Sunday, January 18, 2015

On Twitter and transparency

Bill, why don't you have separate Twitter accounts, one for personal tweets and one for professional tweets?

That's a great question, and I know many educators do just that, and I understand why, I think.

But in my case, I have a few reasons to have just one.

First, one of my goals as a person is that my whole life will be just that: whole. I don't want to be one person at home and another at work. To me, that sort of thing cause a tension between the two, which results in stress. Having one account forces me to examine all of my posts in the same light, applying the same standard. If it's not OK to post something because my students might see it, then I need to ask why it's OK at all.

Secondly, I want people to see me as I am. That way there won't be any surprises. What you see is what you get.

Thirdly, I think there's a danger that if I present a different face to my students, one that is scrubbed clean of all weaknesses and points of possible criticism, if I post only education-related, purely positive and absolutely vanilla posts, then the message I'm sending is that it's not important to be yourself. Instead, masks are better.

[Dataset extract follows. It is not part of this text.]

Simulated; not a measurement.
{"formula": "Na3GaF6", "space_group": "P2_1/c", "property": "lattice thermal conductivity", "of": {"temperature_K": 600}, "method": {"name": "the phonons' Boltzmann equation with three-phonon, four-phonon and isotope scattering, and wave-like tunnelling between branches, on forces from r²SCAN", "program": "The DFT code, phono3py 4.13 and FourPhonon 1.3, with our own scripts for the force constants", "known_error": "In our tests near 300 K, some in PBEsol, crystals that were too anharmonic for this method or had imaginary modes came out at 0.3 to 4 times the measured value."}, "notes": ["The crystal is taken as perfectly ordered, and any mixing of its elements on one kind of site, as in a solid solution, would usually lower the conductivity, and greatly if their masses differ widely.", "An element's sites are numbered in the order in which the structure lists them.", "Wavevectors q are in the reciprocal axes of the conventional cell.", "The remaining notes are on the crystal's structure and ground state.", "The gap of a halide in r²SCAN is typically 25 to 35% too narrow, by our tests."], "caution": "Some of these results are doubtful; see the notes after them.", "structure": {"cell": {"a": 5.418, "b": 5.68, "c": 9.478, "beta": 124.32}, "sites": [["Na", "2a", 0, 0, 0], ["Na", "4e", 0.2255, 0.0613, 0.7449], ["Ga", "2d", 0.5, 0, 0.5], ["F", "4e", 0.1636, 0.1774, 0.4479], ["F", "4e", 0.2608, 0.7232, 0.4281], ["F", "4e", 0.3928, 0.0547, 0.2745]], "relaxed_in": "r²SCAN", "starting_structure": "a calculated one from the Open Quantum Materials Database"}, "values": {"conductivity_W_per_m_K": null}, "ground_state": {"method": "r²SCAN", "program": "dft", "energy_above_hull_meV_per_atom": 0, "magnetic_order": "none"}, "notes_on_the_results": {"notes": ["The conductivity isn't settled, since in displacements as large as thermal motion's at 600 K the cubic forces are 32.9% of the harmonic ones, and we trust force constants of the lattice at rest only up to 30%. The fitted force constants give no imaginary phonon.", "Its phonons' widths are on average 24.0% of their frequencies, counting none as over 100%, where we trust this perturbation theory only up to 8%. Without four-phonon scattering, whose calculated rates are unsure once they are so high, the mean width would be 12.1%. The solution itself came to 1.00 W/(m K), as a mean over directions. That and the figures below may be far off, and count as no values. In our tests, crystals that were too anharmonic mostly came out at 0.4 to 0.9 times their measured conductivities, but CuI at 4 times. The force constants were fitted to the forces in 70 randomly displaced supercells, with Born charges found by perturbation theory with r²SCAN.", "By direction, the solution came to 0.99 W/(m K) along a, 1.01 along b and 0.99 along c, and its principal values are 0.98, 1.01 and 1.01. The lowest lies 27° from a.", "The heat capacity is 3.31 MJ/(m³ K). In displacements as large as classical thermal motion's, the cubic forces are 33% of the harmonic ones. The strongest bonds set that figure, which says little of a loosely held atom. Over all the modes, most of which carry little heat, the phonons' widths are on average 24.0% of their frequencies, and would be 12.1% without four-phonon scattering. Four-phonon collisions make 38% of the scattering of those that carry the heat.", "Half of the heat is carried by phonons below 46 cm⁻¹, and nine tenths below 284, in a spectrum that reaches 563 and whose widest gap runs from 439 to 474. Half is carried by free paths of over 2.7 nm, in modes that hold 0.36% of the heat capacity. Half is carried by phonons that are faster than 2.6 km/s, and half by those that live longer than 1.1 ps. These medians follow whichever modes still carry the heat, so more scattering can raise them.", "By frequency, in steps of 50 cm⁻¹ from zero, the shares of the heat are 54, 16, 7, 5, 6, 3, 3, 1 and 2%, with 4% above 450. By branch, counted from the lowest at each wavevector, the first 6 carry 23, 24, 18, 1, 1 and 1%, and the other 54 together 32%.", "These are the 8 modes with the largest shares of the heat on this mesh of 315 wavevectors, each with its number of equivalent wavevectors, its frequency, speed and lifetime, and their joint share: branch 1 at q = (0, 1/7, 0), ×2, 24 cm⁻¹, 2.8 km/s, 6.3 ps, 3.9%; branch 3 at q = (1/9, 0, −1/5), ×2, 38 cm⁻¹, 4.8 km/s, 2.5 ps, 3.9%; branch 1 at q = (0, 0, 1/5), ×2, 22 cm⁻¹, 2.7 km/s, 6.8 ps, 3.5%; branch 3 at q = (0, 1/7, 0), ×2, 46 cm⁻¹, 5.2 km/s, 1.6 ps, 3.4%; branch 3 at q = (0, 0, 1/5), ×2, 44 cm⁻¹, 4.9 km/s, 1.7 ps, 3.0%; branch 2 at q = (1/9, 0, 0), ×2, 25 cm⁻¹, 3.0 km/s, 4.5 ps, 2.8%; branch 3 at q = (1/9, 0, 0), ×2, 41 cm⁻¹, 4.7 km/s, 1.7 ps, 2.7%; branch 2 at q = (0, 1/7, 1/5), ×4, 38 cm⁻¹, 2.9 km/s, 2.5 ps, 2.6%. The modes nearest Γ also stand for the longer waves that the mesh misses, so their shares, and those of the lowest frequencies, depend on the mesh. The four-phonon rates are sampled at random, so the lifetime and share of a mode that is scattered mostly that way can be far off.", "It would be 24% higher without four-phonon scattering, the same with one isotope of each element, and the same by relaxation times, which treat every collision as resisting the flow. Tunnelling between modes gives 73% of it, or 0.73 W/(m K), which is left out of the shares of the heat above. Our own correction for the longest sound waves, which phono3py's mesh samples poorly, gives 5% of the conductivity. In grains of 100 nm, whose walls scatter every phonon, it is 0.98 W/(m K), or 98% as much. That includes 0.73 W/(m K) of tunnelling, which was calculated again with the walls' scattering added to the modes' widths. Of the heat in those grains, tunnelling aside, half is carried below 49 cm⁻¹ and nine tenths below 297, and the lowest three branches carry 62%. With tunnelling, the conductivity within such a grain is 0.97 W/(m K) along a, 1.00 along b and 0.97 along c. Tunnelling isn't calculated again for the mean values without four-phonon scattering and with one isotope of each element, but is held at 0.73 W/(m K).", "By the fitted force constants, the lowest optical mode at Γ is 72 cm⁻¹, moving the atoms mostly along a, with 51% of its kinetic energy on F (28% on F1 and 15% on F2), 31% on Ga and 18% on Na (15% on Na2); and the lowest mode of the waves that double the cell, at q = (1/2, 0, 0), is 45 cm⁻¹, with 73% of its kinetic energy on F (44% on F1 and 15% on F2) and 27% on Na (21% on Na2). A mode can be low because its atoms are heavy, so these shares needn't show which atom is held most loosely.", "At 600 K its phonons are strongly damped. Heat then also shifts their frequencies, which is left out, and can change the value by a third or more.", "A separate calculation of its harmonic spectrum, by frozen waves, found no imaginary mode at its own wavevectors."]}, "run_times": {"this_property": ["Drawing of randomly displaced supercells: 2 s on 4 vCPUs (AMD EPYC).", "r²SCAN single point, 68 runs: from 6 s (80 atoms, 4 k-points) to 20 s (100 atoms, 2×2×2 k-mesh) on 16 vCPUs (AMD EPYC), summing to 11 min.", "r²SCAN single point, 6 runs (60 atoms, 6 k-points): 15 to 18 s each on 4 vCPUs (AMD EPYC), summing to 94 s.", "r²SCAN DFPT permittivity and Born charges with their ground state (20 atoms, 36 k-points, further k-points of its own for the field's response): 13 s on 16 vCPUs (AMD EPYC).", "phono3py and FourPhonon, phonon Boltzmann transport with three-phonon scattering and randomly sampled four-phonon processes, after a fit of force constants to given forces (20 atoms, 315 three-phonon q-points): 5.8 min on 16 vCPUs (AMD EPYC).", "Together these used 4.7 vCPU-hours."]}}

I think it's good for my students to see that I'm a real person as well as their teacher, complete with potentially controversial views, strange music preferences, and a full and varied life outside of school.

What do you think?

1 comment:

  1. Great post! This is pretty much the way I roll as well. Having an authentic persona is more important than offending someone, not living up to norms, and the like. Life is complex and trivializing it by compartmentalizing personality can be tricky all unto itself.
    I think people who pretend to be squeaky clean in one persona have difficult times when the other personas are all too human.
    True friends and peers I think accept and respect the transparency of a whole person regardless of the blemishes and differences.